Saturday of the Seventh Week in Ordinary Time Father Edward Hopkins, LC
People were bringing little children to Jesus in order that he might touch them; and the disciples spoke sternly to them. But when Jesus saw this, he became indignant and said to them, "Let the little children come to me; do not stop them; for it is to such as these that the kingdom of God belongs. Truly I tell you, whoever does not receive the kingdom of God as a little child will never enter it." And he took them up in his arms, laid his hands on them, and blessed them.
Introductory Prayer: Lord, I believe in your love and care for me and for my family. I believe that you call me to help protect, guide and inspire innocence and holiness in others. I trust that you will show me how to do this better. I love you, Lord, for the purity of your love, and I wish to love you with the fullness and innocence of my baptismal faith.
Petition: Lord Jesus, restore my innocence so I can draw nearer to you. 1. Two Visions: Again the poor disciples seem to miss the point, so Jesus sternly speaks to them: "Do not stop them!" Today many of us also fail to understand, and by our lack of understanding we prevent children from coming to Jesus. We think there are so many important activities for them to do—they need to keep up with the other kids, they need to compete, they need to do what they want—and the world heartily agrees. "Let the little children come to 'me,'" it says with the raspy voice of a wolf in sheep's clothing. Only Jesus has the courage to insist, "Bring them to me, now." Why is Jesus so anxious to touch, bless, teach and receive these children? Might it be that this is the critical age for them to know and love him as a friend? Do I do enough to let this happen, or do the customs of the world dwarf my efforts? To whom should my efforts belong?
2. "To Such as These" We all struggle to "enter the Kingdom" every day. We tend to be impatient to grow up and be independent. But then, as adults, we wish we had the innocence and simple lives of children, so better to love God. What has become of our innocence? We now know good and evil, and evil makes its presence felt, like the ring carried by Frodo in The Lord of the Rings. Is innocence worth preserving? Is it possible to recover? Our Lord suggests "yes" to both questions. If I desire to fight for the Kingdom, my battle should start by defending innocence, the only door to the Kingdom. Do I fight for it at home, in the media, on the Internet, at school, in the neighborhood, at work?

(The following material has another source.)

When ordered Mg0.75Zn0.25O in C2/m is calculated with LDA, the V/N is 9.2 Å3/atom. We ran MACE-MPA-0 (machine-learned potential) on CsNbO3 in R3m (on the lattice of TlNbO3) (remark: without LO-TO splitting) and found that its maximum zone-center phonon frequency (no LO-TO splitting) is 581 cm-1. We ran PET-OMat-S (machine-learned potential) on ScGaAlN3 in Imm2 (-1.5% uniaxial strain along [010]) and found that its mean κ_lat (T = 300 K) is 6.380 W m⁻¹ K⁻¹ and its directionally averaged lattice thermal conductivity at 300 K without isotope scattering is 6.391 W m⁻¹ K⁻¹. When CoMn in Pm-3m is calculated with SCAN+rVV10, the magnetic moment is 2.06 μB/atom. We ran SevenNet-l3i5+D3(BJ) (machine-learned potential) on LiAgCl2 in I-42d and found that its heat of formation is -1.20 eV per atom. We ran OFR2 on GeC in R-3m (+1.5% biaxial strain in the (10-10) plane) and found that its strain energy per atom is 6.106 meV atom⁻¹ and its average in-plane stress (σxx + σyy)/2 (tensile > 0) is 5.754 GPa. When orthorhombic Sb2Se3 in Pnma (-2% biaxial strain in the (100) plane) is calculated with rVV10 (remark: without LO-TO splitting), the maximum zone-center phonon frequency (no LO-TO splitting) is 206 cm-1. Experiment gives Sb2Se3 (Pnma) a highest zone-centre phonon of 213 cm⁻¹ (at 300 K, by Raman spectroscopy, on a single crystal). When NaLiSeO4 in F-43m is calculated with r²SCAN (remark: doubtful), the reciprocal of the direction-averaged inverse hole effective mass is 2.294 m_0. When Co5Pd in P-3m1 (at 5 GPa) is calculated with LDA, the magnetic moment is 1.40 μB/atom. When BaCaBi2O4I2 in Amm2 is calculated with r²SCAN, the a is 5.772 angstrom, the b lattice parameter is 5.886 angstrom, the c lattice constant is 13.92 angstrom, the density ρ is 6.412 g/cm3, the mean distance to the closest neighbouring atom is 2.543 angstrom and the distance from bismuth to the closest atom in its first coordination shell is 2.205 angstrom. We ran HSE06 on HfRu2Cd in P4/mmm and found that its D(E) averaged from about 0.2 eV below to about 0.2 eV above EF is 0.425 states/eV per atom, its spin polarisation in the vicinity of the Fermi level is -17.31 % and its largest on-site spin moment is 0.621 μB. We ran DD-r²SCANH on SnS2 in R-3m and found that its calculated bandgap energy is 2.30 eV. In the lab, SnS2 (berndtite, P-3m1) shows a band gap of 2.1 eV. When Ag2CO3 in P21/m (at 5 GPa) is calculated with HSE06 (remark: without LO-TO splitting), the maximum zone-center phonon frequency (no LO-TO splitting) is 1594 cm-1. When SrGaAlS4 in P4/nbm (on the lattice of SrGaAlSe4) is calculated with PBEsol+D3, the calculated direct gap Eg,dir is 2.426 eV. When BaIrPdO6 in P312 (-1.6% biaxial strain in the (0001) plane) is calculated with r²SCAN, the largest on-site spin moment is 1.218 μB, the strain energy per atom is 4.859 meV atom⁻¹ and the average in-plane stress (σxx + σyy)/2 (tensile > 0) is -3.251 GPa. When K5NCl2 in R-3m is calculated with r²SCAN, the D(E) averaged from about 0.2 eV below to about 0.2 eV above EF is 0.452 states/eV per atom. We ran GGA-PBEsol on Rh3CuGa2 in P-3m1 and found that its D(E) averaged from about 0.2 eV below to about 0.2 eV above EF is 0.509 states/eV per atom, its Voigt–Reuss–Hill shear modulus is 86.96 GPa, its VRH Young's modulus is 230.3 GPa, its elastic stiffness c11 is 354.3 GPa, its elastic stiffness c12 is 167.0 GPa and its elastic stiffness c13 is 138.6 GPa. We ran AM05 on TiPtCuAl in F-43m and found that its D(E) averaged from about 0.2 eV below to about 0.2 eV above EF is 0.389 states/eV per atom and its average electron speed at the Fermi level is 2.562 10⁵ m/s. We ran LDA on ordered Mg0.5Zn0.5Te in I-42d (+1% biaxial strain in the (110) plane) and found that its V/N is 29.7 Å3/atom. When MgCdZnTe3 in R3m is calculated with HSEsol, the minimum optical phonon frequency ω_min at the Γ point (imaginary modes negative) is 30.21 cm-1. When BiSeBr in P2_1/m is calculated with LDA, the highest Γ-point phonon frequency of the simulation cell is 183.6 cm-1. We ran GGA-PBEsol on ZrHfRu in I4mm and found that its minimum optical phonon frequency ω_min at the Γ point (imaginary modes negative) is 130.9 cm-1, its phonon-limited basal-plane resistivity at 300 K is 19.20 μΩ·cm, its phonon resistivity ρph parallel to c at T = 300 K is 51.19 μΩ·cm, its electron-phonon coupling parameter is 0.474 and its electronic MFP λe (T = 300 K) is 4.592 nm. When TaWMoRh in P4mm is calculated with optB88-vdW, the D(E) averaged from about 0.2 eV below to about 0.2 eV above EF is 0.953 states/eV per atom and the average electron speed at the Fermi level is 3.341 10⁵ m/s. When 3C-SiC (+1% biaxial strain in the (111) plane) is calculated with r²SCAN, the strain energy per atom is 3.835 meV atom⁻¹ and the average in-plane stress (σxx + σyy)/2 (tensile > 0) is 5.938 GPa.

3. Receiving the Kingdom: "Whoever does not receive the kingdom of God as a little child" applies to me each day of my life. Now, the grace of baptism does not disappear. It is renewed each time I pray, each time I offer God my life and day, and each time I prayerfully listen to his Word speak to me. So also, each time I gaze upon Jesus through the eyes of Mary with a rosary in hand, and each time I thank God for his many blessings. The more I experience Christ in the sacraments of the Eucharist and reconciliation, the more powerfully he renews this grace of receiving the Kingdom. The one common condition—that I trust like a little child—is the act of faith through which I enter in contact with the King. Innocence can be recovered and restored, but not without a childlike faith. How deliberately do I exercise this rejuvenating faith? Do I desire that Jesus take me up in his arms, lay his hands on me, and bless me each day?
Conversation with Christ: Dear Lord, renew my relationship with you. Make it as simple and sincere as that of a child. Renew my innocence as I strive to love you without pride or vanity. Increase my faith, as total and pure as when I was a child, so that I can live my baptism to the full.
Resolution: I will commit to fight for innocence in a more practical way: control the use of Internet or TV at home, get my children involved in a faith/virtue program, pray with them at night, take my family to confession, study Pope Saint John Paul II's Theology of the Body, find a chastity program for young adolescents, etc.